On Thu, 12 Oct 2006 17:35:28 GMT, "Steve Foley"
wrote:

"Mxsmanic" wrote in message
.. .
Steve Foley writes:

Basic arithmetic is beyond you too?

1 + 1 = 2.

If the probability of any single engine failing is p, then the
probability of either of two engines failing is 1-(1-p)^2.


BZZZZZZZZZZZZTTT Wrong again...

Let's assume that the probability of an engine failure is an
astronomically high 0.1% or p=0.001. That means that the probability
of the engine not failing is p = 1 - 0.001 = 0.999.
There are 4 possibilities in the sample space, assuming that the
engine failures are independent, which they sometimes are not:

1. no engine fails. p = 0.999 * 0.999 = 0.998001
2. right engine fails p = 0.999 * 0.001 = 0.000999
3. left engine fails p = 0.001 * 0.999 = 0.000999
4. both engines fail p = 0.001 * 0.001 = 0.000001

Adding all these probabilities gives us a total of 1, showing that the
math is correct.

Adding all the probabilities of any kind of engine failure gives us
0.000999 + 0.000999 + 0.000001 = 0.001999

If the probability of engine failure in a single engine aircraft
remains 0.001, then 0.001999 / 0.001 = 1.999, or pretty darn close to
two. Twice the probability of a failure.

However, the case that we're most interested in is the probability of
both engines failing. The probability of that happening is 0.000001,
one thousandth the probability of total power failure in a single.

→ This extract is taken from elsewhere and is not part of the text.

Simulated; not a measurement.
{"formula": "Ba8CaY3Cu12O24", "space_group": "C2/m", "property": "magnetic ground state among collinear orders", "method": {"name": "r²SCAN+U (U = 3 eV on Cu)", "program": "dft", "known_error": "It can choose the wrong order, or give one to a crystal that really has none, and on three antiferromagnets of divalent Cu in our tests, r²SCAN with a U made the strongest coupling 1.3 to 1.9 times the measured one. Its competing phases and elements may have used any of our builds. Put on one zero, their energies agreed within 0.13 meV per atom in nine of ten, but about one magnetic run in fifty ended in another state."}, "notes": ["The moments are spins alone, and a site's is that within a sphere whose radius is about 0.4 of its atom's shortest bond.", "A label such as Cu1 counts that element's sites, in the structure's order."], "caution": "Some of these results are doubtful; see the notes after them.", "structure": {"cell": {"a": 15.422, "b": 7.712, "c": 12.532, "beta": 107.91}, "sites": [["Ba", "4i", 0.0744, 0, 0.2979], ["Ba", "4i", 0.1743, 0, 0.6978], ["Ba", "4i", 0.3252, 0, 0.302], ["Ba", "4i", 0.4245, 0, 0.6976], ["Ca", "2a", 0, 0, 0], ["Y", "2b", 0, 0.5, 0], ["Y", "4i", 0.2487, 0, 0], ["Cu", "4f", 0.25, 0.25, 0.5], ["Cu", "4h", 0, 0.2497, 0.5], ["Cu", "8j", 0.0911, 0.2496, 0.8659], ["Cu", "8j", 0.1582, 0.2496, 0.1342], ["O", "4i", 0.0967, 0, 0.8751], ["O", "4i", 0.1591, 0, 0.1249], ["O", "4i", 0.3435, 0, 0.8802], ["O", "4i", 0.4034, 0, 0.1198], ["O", "8j", 0.0312, 0.2582, 0.1249], ["O", "8j", 0.0382, 0.2503, 0.6504], ["O", "8j", 0.2129, 0.2503, 0.3496], ["O", "8j", 0.2201, 0.25, 0.8802]], "relaxed_in": "r²SCAN+U (U = 3 eV on Cu)", "starting_structure": "a calculated one from the Materials Project"}, "values": {"magnetic_order": "antiferromagnetic", "kind_of_order_is_decided_in_this_method": true, "net_moment_μB_per_formula_unit": 0.0, "site_moments_μB": {"Cu1": [0.07, -0.07], "Cu2": [0.07, -0.07], "Cu3": [0.57, -0.57], "Cu4": [0.57, -0.57], "O6": [0.06, -0.06], "O7": [0.06, -0.06]}, "list_of_orders": [{"order": "the ground state's order (spins opposed in all of the Cu3–Cu4 pairs at 3.35 Å, all at 3.84 Å, all of the Cu3–Cu3 pairs at 3.85 Å, all of the Cu4–Cu4 pairs at 3.85 Å and all of the Cu3–Cu4 pairs at 3.86 Å)", "energy_meV_per_magnetic_atom": -94}, {"order": "spins opposed in none of the Cu3–Cu4 pairs at 3.35 Å, all at 3.84 Å, all of the Cu3–Cu3 pairs at 3.85 Å, all of the Cu4–Cu4 pairs at 3.85 Å and all of the Cu3–Cu4 pairs at 3.86 Å", "energy_meV_per_magnetic_atom": -92}, {"order": "spins opposed in none of the Cu3–Cu4 pairs at 3.35 Å, all at 3.84 Å, all of the Cu3–Cu3 pairs at 3.85 Å, all of the Cu4–Cu4 pairs at 3.85 Å and none of the Cu3–Cu4 pairs at 3.86 Å", "energy_meV_per_magnetic_atom": -74}, {"order": "parallel spins", "energy_meV_per_magnetic_atom": 0}]}, "ground_state": {"method": "r²SCAN+U", "program": "dft", "energy_above_hull_meV_per_atom": 7}, "notes_on_the_results": {"notes": ["By their coarse meshes of k-points, the list's energies can be several meV off.", "Spins are opposed in all of the Cu3–Cu4 pairs at 3.20 Å and in all at 3.84 Å. The pairs that O bridges at over 140° are Cu–O–Cu at 3.86 Å (170 to 173°), all opposed.", "This is the lowest state found from 18 collinear starts. The list's distances and energies, per magnetic atom, are from rougher runs with fewer k-points, on the structure relaxed from parallel spins. With the two compared states relaxed and with the full k-points, this state lies 113 meV per magnetic atom below parallel spins. The list leaves out further states, from −73 up. The atoms that count as magnetic here are 2/3 of the Cu.", "The electrons with a U may settle in several states, and this is the lowest that a search found in this cell.", "The ground state's Fermi level lies less than 0.1 eV below a gap of about 1.0 eV, with 2 holes between them for every 96 atoms.", "The crystal comes out as a metal with its U, which suits insulators: a U favours moments, and an order of charges or orbitals that would open a gap can be missed."]}}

What this means is that if you fly a twin, you have roughly twice the
chance that you're going to have to use your diligently honed
engine-out skills than if you were flying a single. It also means that
if your engine-out skills are up to par and you can successfully cope
with an engine emergency, you'll have only one thousandth the chance
of a forced landing due to power failure. That's what you're buying
with the extra cost, fuel, and training. That and more load capacity,
speed, and looking cooler than anyone else on the ramp.

RK Henry